I use an artist’s brush to tease out the appendages of most beetles (size 0, 9 mm tip), except for the most awkward customers. Forceps can cause a lot of damage, particularly when you are a beginner, so are a last resort.
I use a binocular microscope for carding all but the largest beetles.
Pin the mounting card first. You can then pin the mounting card into a piece of plastazote to give a secure base for gluing the beetle. Otherwise the whole card will tend to move as you adjust the position of the appendages. It also eliminates the risk of damaging the beetle when you push the pin through the card.
Use different glues for sticking the body of the beetle to the card and gluing the appendages down. A stronger, thicker glue for the body (e.g. fish glue) will make it easier to position the beetle and be more likely to keep it in place. A thinner glue (I use gum arabic, which is marketed as a watercolour binder) will enable you to slide the legs around easily. It can be re-wetted and stays flat if you want to adjust anything.
Smaller beetles (less than 3 mm) need very little glue to stick them down, otherwise some of the legs get glue on them and become impossible to move. However, too little glue and it can have dried out already before you’ve been able to transfer the beetle to the card. To move the beetle onto the card quicker than with forceps, submerge a brush (size 000, 5 mm tip) in water then touch it onto tissue paper to drain off the excess. Then touch the damp brush onto the elytra and you should be able to lift the beetle up. Now dip another brush in your glue. If you pick up too much, or it isn’t on the tip, get rid of the excess on the brush holding the beetle and shape a small amount on the tip. You don’t want a blob of glue on the card as the beetle will tend to tip to one side or the other, and the glue is more likely to get on the legs. You need a short, flat glue patch. As soon as this is applied to the card, immediately place the beetle down. I would aim to stick between the mid and hind coxae.

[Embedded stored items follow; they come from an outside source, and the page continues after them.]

* B1 sodium bromide, (001) in-plane biaxial strain of +2.4%: PET-OMat-S+D3(BJ) (machine-learned potential) volume 27 Å³/atom; vs expt.: unstrained NaBr (Fm-3m): volume = 26.65 Å³/atom (305 K, diffraction)
* rutile chromium dioxide, Pnnm before geometry optimization: GGA-PBEsol density of states within about 0.2 eV of the Fermi level 0.256 states/eV per atom, spin polarisation near the Fermi level 100 %, largest spin moment on one atom 1.717 μB, energy relative to the rutile structure 0.000 meV/atom
* NaBiSn2O6 (P4mm): GGA-PBEsol mean electron effective mass 0.25 m_e
* CuPt-ordered InGaSb2 (R3m), -0.75% biaxial strain in the (0001) plane: r²SCAN energy relative to the unstrained cell 1.250 meV/atom, mean in-plane stress, positive in tension -0.818 GPa
* iron(II) iodide, two-dimensional (2D) nanosheet: GGA-PBE work function 5.0 eV
* ZnC2S4 (P2_1/c, no. 14), under uniaxial strain of -1.5% in the [001] direction, other dimensions fixed: DFT-LDA density of states within about 0.4 eV of the Fermi level 0.254 states/eV per atom
* tantalum niobium silicide (Ta2NbSi6) (C222, no. 21), (001) biaxial strain, ε∥ = +2%, ε⊥ = 0: GGA-PBE density of states within about 0.2 eV of the Fermi level 0.342 states/eV per atom, energy relative to the unstrained cell 14.65 meV/atom, mean in-plane stress, positive in tension 7.742 GPa
* NbNiGe2Si2 (C2), at 5 GPa: GGA-PBEsol longest distance from Ge to its first shell of neighbours 2.754 Å, change in volume -3.686 %
* titanium cobalt nickel silicide (Ti3Co2NiSi3) (Amm2, no. 38): SevenNet-l3i5 (machine-learned potential) volume 13 Å³/atom
* tetragonal perovskite barium titanate: GW (G0W0@LDA) calculated smallest direct gap 3.908 eV; vs expt.: smallest direct gap = 3.05 eV (tetragonal, single crystal, 298 K, from k^2 extrapolation, optical absorption edge)
* Ge3Si (R-3m, no. 166): HSE03 calculated band gap 0.8 eV
* W3VS5Se3 (P3m1): optB88-vdW density of states within about 0.4 eV of the Fermi level 0.172 states/eV per atom, spin polarisation near the Fermi level -21.08 %, largest spin moment on one atom 0.891 μB
* AgNO2 (Imm2), -1.2% uniaxial strain along [100]: r²SCAN+D3(BJ) (remark: doubtful) shortest distance from O to its first shell of neighbours 1.251 Å, longest distance from O to its first shell of neighbours 1.251 Å
* cadmium copper oxide (Cd3Cu4O7) (Imm2, no. 44): GGA-PBEsol net magnetic moment 0.0 μB/atom
* tantalum niobium nitride (Ta2NbN3) (P-6m2, no. 187): GGA-PBEsol volume 11 Å³/atom
* zirconium hafnium titanium selenide (ZrHf2TiSe8) (C222, no. 21): MACE-MPA-0 (machine-learned potential) formation energy -1.1 eV/atom
* half-Heusler MnPtSb: GGA-PBEsol elastic constant C12 116.6 GPa, elastic constant C44 41.92 GPa, largest spin moment on one atom 3.779 μB, Poisson's ratio (Hill average) 0.388, longitudinal speed of sound in a polycrystal 4.025 km/s, transverse speed of sound in a polycrystal 1.723 km/s; vs expt.: ordered moment = 4.02 μB (for Mn, the spin part alone, by x-ray magnetic circular dichroism)
* silica (P6_322, no. 182), (11-20) in-plane biaxial strain of -1.5%: r²SCAN hole mass (harmonic mean over directions) 2.099 m_e, energy relative to the unstrained cell -1.666 meV/atom, mean in-plane stress, positive in tension -0.224 GPa
* HfSi3C4 (P3m1, no. 156): SevenNet-l3i5 (machine-learned potential) volume 12 Å³/atom
* Al4P3As (Cm): HSE06@PBE calculated smallest direct gap 2.428 eV
* sodium lanthanum cobalt oxide (NaLa4CoO8) (Cmmm, no. 65): PBE+U formation energy -3.1 eV/atom
* RuNbO4 (Cmmm), at 10 GPa: GGA-PBE density of states within about 0.2 eV of the Fermi level 0.662 states/eV per atom, spin polarisation near the Fermi level -22.77 %
* tungsten molybdenum oxide (WMoO6) (P4cc, no. 103), (100) in-plane biaxial strain of -0.5%: CHGNet 0.3.0 (machine-learned potential) volume 14 Å³/atom
* nickel tin antimonide (Ni3Sn3Sb) (Cm, no. 8): GGA-PBE volume 18 Å³/atom
* hafnium zirconium sulfide (HfZr2S6) (P-3m1, no. 164): MACE-MPA-0 (machine-learned potential) (remark: without LO-TO splitting) highest zone-center phonon frequency 328 cm-1
* RhCo intermetallic (P-6m2, no. 187), (0001) in-plane biaxial strain of +3%: DFT-LDA net magnetic moment 1.3 μB/atom
* Si2GeO6 (C222), -3% biaxial strain in the (100) plane: LAK calculated smallest direct gap 5.233 eV
* magnesium bismuth titanium oxide (MgBi2TiO6) (R3, no. 146), (0001) in-plane biaxial strain of +0.8%: RPBE calculated band gap 2.7 eV
* lutetium cobalt phosphide (LuCo4P2) (P4_2/mnm, no. 136): SevenNet-l3i5 (machine-learned potential) volume 12 Å³/atom
* A7 antimony: GGA-PBEsol volume 30 Å³/atom; vs expt.: volume = 30.14 Å³/atom (diffraction)
* TiSnS2Se2, two-dimensional (2D) nanosheet, +1.5% equibiaxial in-plane strain: GGA-PBE mean distance to the nearest neighbour 2.559 Å, height between the outermost atoms 3.199 Å, shortest distance from Ti to its first shell of neighbours 2.468 Å, longest distance from Ti to its first shell of neighbours 2.643 Å
* Ag5Pd3 intermetallic (I4/mmm, no. 139): PET-OMat-S (machine-learned potential) bulk modulus 113 GPa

Formula	Case	Theory	Remark	log10 of the forward rate constant from the adsorbed state (s⁻¹) at 250 °C
a-SiO<sub>2</sub> (4.1 OH/nm²)	reaction O-H* + HfCpCl3 → O-HfCl3* + CpH (HfCpCl3 = trichloro(cyclopentadienyl)hafnium) at a full inhibitor layer of (dimethylamino)trimethylsilane (bound by SiMe3(NMe2) + H* → SiC3H9* + C2H7N; 2.8 per nm²), 1.45 nm² supercell, gas pressure 10 Pa	transition-state theory on HSE06-D3(BJ)//r2SCAN+rVV10	not checked against measurements; a higher saddle may lie on the way; one patch of a glass that a learned potential made; the slab has a lower form; with estimated vibrations	-17.1
amorphous HfO2 with 6.7 OH per nm²	reaction butanal → butanal* (bound by its C and its O), 1.19 nm² cell, gas at 10 Pa	transition-state theory on ωB97M-V//r2SCAN+rVV10	r2SCAN+rVV10 missed its lab check on sticking probabilities; one patch of a glass that a learned potential made; with estimated vibrations	7.6
a-Al<sub>2</sub>O<sub>3</sub> (7.2 OH/nm²)	reaction CF3C2H4SH → C3H4F3S* + H* (by S-H scission), 1.11 nm² supercell, gas pressure 10 Pa	transition-state theory on ωB97M-V//r2SCAN+rVV10	r2SCAN+rVV10 missed its lab check on sticking probabilities; a lower path may exist; one patch of a glass that a learned potential made; the slab has a lower form; with estimated vibrations	1.6
Si(100) (2×1) reconstructed surface with every dimer atom capped by one H	reaction Si-H* + Ge2H6 → Si-GeH2(GeH3)* + H2, 1.18 nm² supercell, gas pressure 10 Pa	transition-state theory on rev-vdW-DF2//r2SCAN+rVV10	this method missed its lab check on sticking probabilities; with estimated vibrations	-6.3
(0001) surface of β-Si<sub>3</sub>N<sub>4</sub> with 6.0 OH and 6.0 NH groups per square nanometre	reaction N-H* + Hf(NMe2)4 → N-Hf(NMe2)3* + HNMe2 (Hf(NMe2)4 = tetrakis(dimethylamido)hafnium) at a full inhibitor layer of (dimethylamino)trimethylsilane (bound by SiMe3(NMe2) + H* → SiC3H9* + C2H7N; 2.0 per nm²), 1.50 nm² supercell, gas pressure 10 Pa	transition-state theory on optB88-vdW//r2SCAN+rVV10	not checked against measurements; from a constrained structure, not a true saddle; the slab has a lower form; with estimated vibrations	-44.7
bare W(110)	reaction HfCp(NMe2)3 → Hf(C5H5)(NMe2)2* + NMe2* (HfCp(NMe2)3 = (cyclopentadienyl)tris(dimethylamido)hafnium) at a full inhibitor layer of ethanethiol (bound by EtSH → C2H5S* + ½ H2; 6.1 per nm²), less one molecule per cell,, 1.48 nm² cell, gas at 10 Pa	transition-state theory on rev-vdW-DF2//r2SCAN+rVV10	not checked against measurements; from a constrained structure, not a true saddle; the inhibitors move aside, over an unknown barrier; with estimated vibrations	-23.5
clean Ru(0001) surface	reaction Ru(tmm)(CO)3 → Ru(tmm)(CO)2* + CO* (Ru(tmm)(CO)3 = tricarbonyl(trimethylenemethane)ruthenium) at a full inhibitor layer of butylamine (bound by BuNH2 → C4H10N* + ½ H2; 2.5 per nm²), 1.57 nm² supercell, gas pressure 10 Pa	transition-state theory on rev-vdW-DF2//r2SCAN+rVV10	not checked against measurements; from a constrained structure, not a true saddle; the inhibitors move aside, over an unknown barrier; the rate leaves out the wait in a deeper state, so may be far too fast; the top may be a constrained point on the way into the layer; with estimated vibrations	2.0
amorphous TiO2 with 4.1 OH per nm²	reaction Ru(tmm)(CO)3 → Ru(tmm)(CO)2* + CO (Ru(tmm)(CO)3 = tricarbonyl(trimethylenemethane)ruthenium) at a full inhibitor layer of ethanol (bound by EtOH + OH* → C2H5O* + H2O; 4.1 per nm²), less one molecule per cell,, 1.46 nm² cell, gas at 10 Pa	transition-state theory on rev-vdW-DF2//r2SCAN+rVV10	not checked against measurements; an unconfirmed saddle; one patch of a glass that a learned potential made; with estimated vibrations	-3.7
clean Mo(110) surface	reaction MoCp2H2 → C10H11Mo* + H* (by C-H scission; MoCp2H2 = bis(cyclopentadienyl)dihydridomolybdenum) at a full inhibitor layer of butanethiol (bound by BuSH → C4H9S* + ½ H2; 5.9 per nm²), 1.54 nm² supercell, gas pressure 10 Pa	transition-state theory on optB88-vdW//r2SCAN+rVV10	not checked against measurements; a structure isn't fully relaxed; from a constrained structure, not a true saddle; the inhibitors move aside, over an unknown barrier; with estimated vibrations	-38.3
amorphous MoO<sub>3</sub> with an OH density of 4.1 nm⁻², as a model of native Mo oxide	reaction HfCp2Me2 → Hf(C5H5)2Me* + Me* (HfCp2Me2 = bis(cyclopentadienyl)dimethylhafnium), 1.46 nm² supercell, gas pressure 10 Pa	transition-state theory on rev-vdW-DF2//r2SCAN+rVV10	this method missed its lab check on sticking probabilities; an upper limit; from a constrained structure, not a true saddle; one patch of a glass that a learned potential made; with estimated vibrations	3.2
clean Cu(111) surface	reaction Hf(NMe2)4 → Hf(NMe2)3* + NMe2* (Hf(NMe2)4 = tetrakis(dimethylamido)hafnium) at a full inhibitor layer of ethanol (bound by EtOH → C2H5O* + ½ H2; 4.7 per nm²), less one molecule per cell,, 1.48 nm² supercell, gas pressure 10 Pa	transition-state theory on optB88-vdW//r2SCAN+rVV10	not checked against measurements; an unconfirmed saddle; the inhibitors move aside, over an unknown barrier; with estimated vibrations	3.9
clean TiN(100)	reaction toluidine → C7H8N* + H* (by C-H scission, with the H going to the surface's N; toluidine = p-toluidine), 1.16 nm² supercell, gas pressure 10 Pa	transition-state theory on rev-vdW-DF2//r2SCAN+rVV10	this method missed its lab check on sticking probabilities; with estimated vibrations	2.0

To help arrange the beetle’s legs symmetrically, if right-handed glue the legs on the left side of the beetle first with the mounting card rotated 90 degrees to the left. Then card the legs on the right hand side with the card pointing forwards normally. Reverse if left-handed. With a completely relaxed specimen it should be possible to flatten the tarsal claws in the same plane as the tarsi (manipulating the specimen in a few drops of distilled water on a glass slide while cleaning it is the best time to test this). This is a small detail but makes setting the tarsi much easier.
For most specimens, before setting the antennae I apply a small amount of dilute glue and stick the head/jaws down (or the tip of the rostrum in weevils). This keeps the palps visible if necessary and prevents the head moving as the specimen dries which inevitably distorts the antennae as well. With staphs I also stick the abdomen down, as this tends to telescope inwards and lift as it dries, even on dissected specimens.
To card the antennae you need a very dilute, thin glue. First extend the antennae by stroking out the terminal segment with a brush. You may need to use forceps but it is very easy to snap them so avoid if possible. With the antennae roughly in position, brush the smallest amount of water (damping the excess off on tissue first) at and just beyond where the last antennal segment will rest. With a bit of luck or encouragement from the brush the antennae will sit in position held by the last segment. Now you can see exactly where it needs to be glued, transfer a small amount of glue to the area just beyond the last antennal segment. It should soak back down around the segment. If at all possible avoid getting glue on any other segments than the last. You will probably need to adjust the position of the antennae at this stage but it is easier to do than describe. Practice on something like a Philonthus (Staphylinidae) which have antennae like a string of beads that can be stretched out nicely. It is much harder to get the same results on carabids.
Finally, James comments “I also think some mention of patience might help put early struggles into perspective – my carding only improved gradually over two and a half years”.